[Zope] substring search on zcatalog textindex

Casey Duncan casey.duncan@state.co.us
Mon, 14 Aug 2000 13:18:13 -0600


This is illuminating. I have a question maybe you (or somebody else) could
answer:

Searching TextIndexes you can use "and", "or" or "andnot" as query criteria.
I also see support in the source code for near searches using "..." in the
query string. I have not been able to get this to work (although the first
three work great for me), and would like to.

Am I missing something?

-----Original Message-----
From: R. David Murray [mailto:bitz@bitdance.com]
Sent: Monday, August 14, 2000 12:59 PM
To: Chris Withers
Cc: casey.duncan@state.co.us; zope@zope.org
Subject: Re: [Zope] substring search on zcatalog textindex


On Thu, 10 Aug 2000, Chris Withers wrote:
> Casey Duncan wrote:
> > TextIndexes index individual words separately (using a vocabulary object
to
> > identify each word in the catalog). All non-alphanumeric characters
(such as
> > punctuation) are dropped so that excludes searching for "?" or "*" or
any
> > other non-alphanumerics using TextIndexes.
>
> IIRC, you can use another Vocabulary that wouldn't necessarilly behave
> like that.
> I wonder if this works yet?

━━━━━━━━━━

### What to do
In the mailing list message about searching a ZCatalog TextIndex, what string does the source code appear to support for near searches?

### Data shown
━━━━━━━━━━

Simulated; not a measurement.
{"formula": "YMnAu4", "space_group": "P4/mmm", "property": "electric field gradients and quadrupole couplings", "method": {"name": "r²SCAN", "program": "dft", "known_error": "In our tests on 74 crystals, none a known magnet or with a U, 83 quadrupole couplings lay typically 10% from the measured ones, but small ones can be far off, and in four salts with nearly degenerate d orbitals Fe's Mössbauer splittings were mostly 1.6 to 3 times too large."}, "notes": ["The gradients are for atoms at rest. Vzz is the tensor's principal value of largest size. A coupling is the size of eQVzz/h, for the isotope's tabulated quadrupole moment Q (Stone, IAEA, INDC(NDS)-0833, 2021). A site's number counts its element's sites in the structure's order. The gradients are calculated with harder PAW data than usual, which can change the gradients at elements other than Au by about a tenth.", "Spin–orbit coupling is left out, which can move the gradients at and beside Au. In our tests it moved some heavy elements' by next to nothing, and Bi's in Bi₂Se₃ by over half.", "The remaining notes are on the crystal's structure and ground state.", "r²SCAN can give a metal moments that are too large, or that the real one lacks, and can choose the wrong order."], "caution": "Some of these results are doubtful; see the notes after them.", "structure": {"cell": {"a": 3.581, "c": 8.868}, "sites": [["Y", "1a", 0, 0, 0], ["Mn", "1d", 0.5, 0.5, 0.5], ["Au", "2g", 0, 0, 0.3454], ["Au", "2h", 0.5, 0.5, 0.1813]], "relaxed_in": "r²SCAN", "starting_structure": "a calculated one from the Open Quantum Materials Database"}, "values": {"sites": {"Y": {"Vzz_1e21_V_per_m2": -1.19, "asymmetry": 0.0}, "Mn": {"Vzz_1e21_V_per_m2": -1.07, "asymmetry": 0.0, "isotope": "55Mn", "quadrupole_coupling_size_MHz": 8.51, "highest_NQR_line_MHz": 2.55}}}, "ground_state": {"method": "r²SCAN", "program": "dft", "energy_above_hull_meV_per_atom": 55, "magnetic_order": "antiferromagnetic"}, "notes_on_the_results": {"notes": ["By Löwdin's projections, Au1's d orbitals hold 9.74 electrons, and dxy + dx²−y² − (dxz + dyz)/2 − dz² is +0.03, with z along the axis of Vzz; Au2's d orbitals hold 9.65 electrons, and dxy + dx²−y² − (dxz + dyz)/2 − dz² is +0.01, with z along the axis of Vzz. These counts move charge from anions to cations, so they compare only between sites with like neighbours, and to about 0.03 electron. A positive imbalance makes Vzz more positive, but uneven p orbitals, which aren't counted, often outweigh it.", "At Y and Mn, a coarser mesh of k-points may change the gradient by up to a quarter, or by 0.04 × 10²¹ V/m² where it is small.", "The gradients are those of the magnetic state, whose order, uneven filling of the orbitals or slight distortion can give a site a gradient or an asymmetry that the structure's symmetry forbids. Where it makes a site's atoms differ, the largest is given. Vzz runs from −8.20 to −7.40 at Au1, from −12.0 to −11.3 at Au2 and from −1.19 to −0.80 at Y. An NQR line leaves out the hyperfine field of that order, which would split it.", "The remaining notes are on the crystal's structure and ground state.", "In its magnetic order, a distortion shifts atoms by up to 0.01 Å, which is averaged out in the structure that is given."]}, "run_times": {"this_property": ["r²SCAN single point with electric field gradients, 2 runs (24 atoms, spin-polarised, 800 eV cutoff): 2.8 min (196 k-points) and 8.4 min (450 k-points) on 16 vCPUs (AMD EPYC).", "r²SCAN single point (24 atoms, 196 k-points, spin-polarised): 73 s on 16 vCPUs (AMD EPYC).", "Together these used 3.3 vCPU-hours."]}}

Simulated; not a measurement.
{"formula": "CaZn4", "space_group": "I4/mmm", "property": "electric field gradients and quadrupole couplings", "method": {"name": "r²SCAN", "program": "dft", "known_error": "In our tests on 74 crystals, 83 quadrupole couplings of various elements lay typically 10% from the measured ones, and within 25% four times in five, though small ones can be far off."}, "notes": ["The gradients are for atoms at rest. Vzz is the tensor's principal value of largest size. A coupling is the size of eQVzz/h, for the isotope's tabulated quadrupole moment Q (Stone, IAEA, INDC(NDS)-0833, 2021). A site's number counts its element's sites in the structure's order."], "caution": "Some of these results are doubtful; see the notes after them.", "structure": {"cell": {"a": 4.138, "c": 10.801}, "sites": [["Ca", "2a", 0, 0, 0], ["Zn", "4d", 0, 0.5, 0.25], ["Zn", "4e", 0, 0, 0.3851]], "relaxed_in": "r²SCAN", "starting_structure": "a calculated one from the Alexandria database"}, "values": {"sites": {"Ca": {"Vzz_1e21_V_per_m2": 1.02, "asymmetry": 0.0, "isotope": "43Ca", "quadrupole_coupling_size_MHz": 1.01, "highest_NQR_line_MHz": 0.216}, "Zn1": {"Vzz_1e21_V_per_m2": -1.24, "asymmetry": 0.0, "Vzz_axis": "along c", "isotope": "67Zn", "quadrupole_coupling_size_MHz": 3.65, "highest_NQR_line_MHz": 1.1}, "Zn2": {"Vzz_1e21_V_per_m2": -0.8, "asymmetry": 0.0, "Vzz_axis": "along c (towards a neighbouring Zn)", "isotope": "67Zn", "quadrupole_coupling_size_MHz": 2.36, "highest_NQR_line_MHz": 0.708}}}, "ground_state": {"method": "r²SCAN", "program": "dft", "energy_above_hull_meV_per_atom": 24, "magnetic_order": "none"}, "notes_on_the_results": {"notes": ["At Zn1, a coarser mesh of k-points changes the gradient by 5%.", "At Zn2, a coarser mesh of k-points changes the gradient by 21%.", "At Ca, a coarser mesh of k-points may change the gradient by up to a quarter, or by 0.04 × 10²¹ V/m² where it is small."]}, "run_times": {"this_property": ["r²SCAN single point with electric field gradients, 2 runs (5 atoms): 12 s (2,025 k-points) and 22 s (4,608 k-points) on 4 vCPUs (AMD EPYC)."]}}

━━━━━━━━━━

### Response below
"..."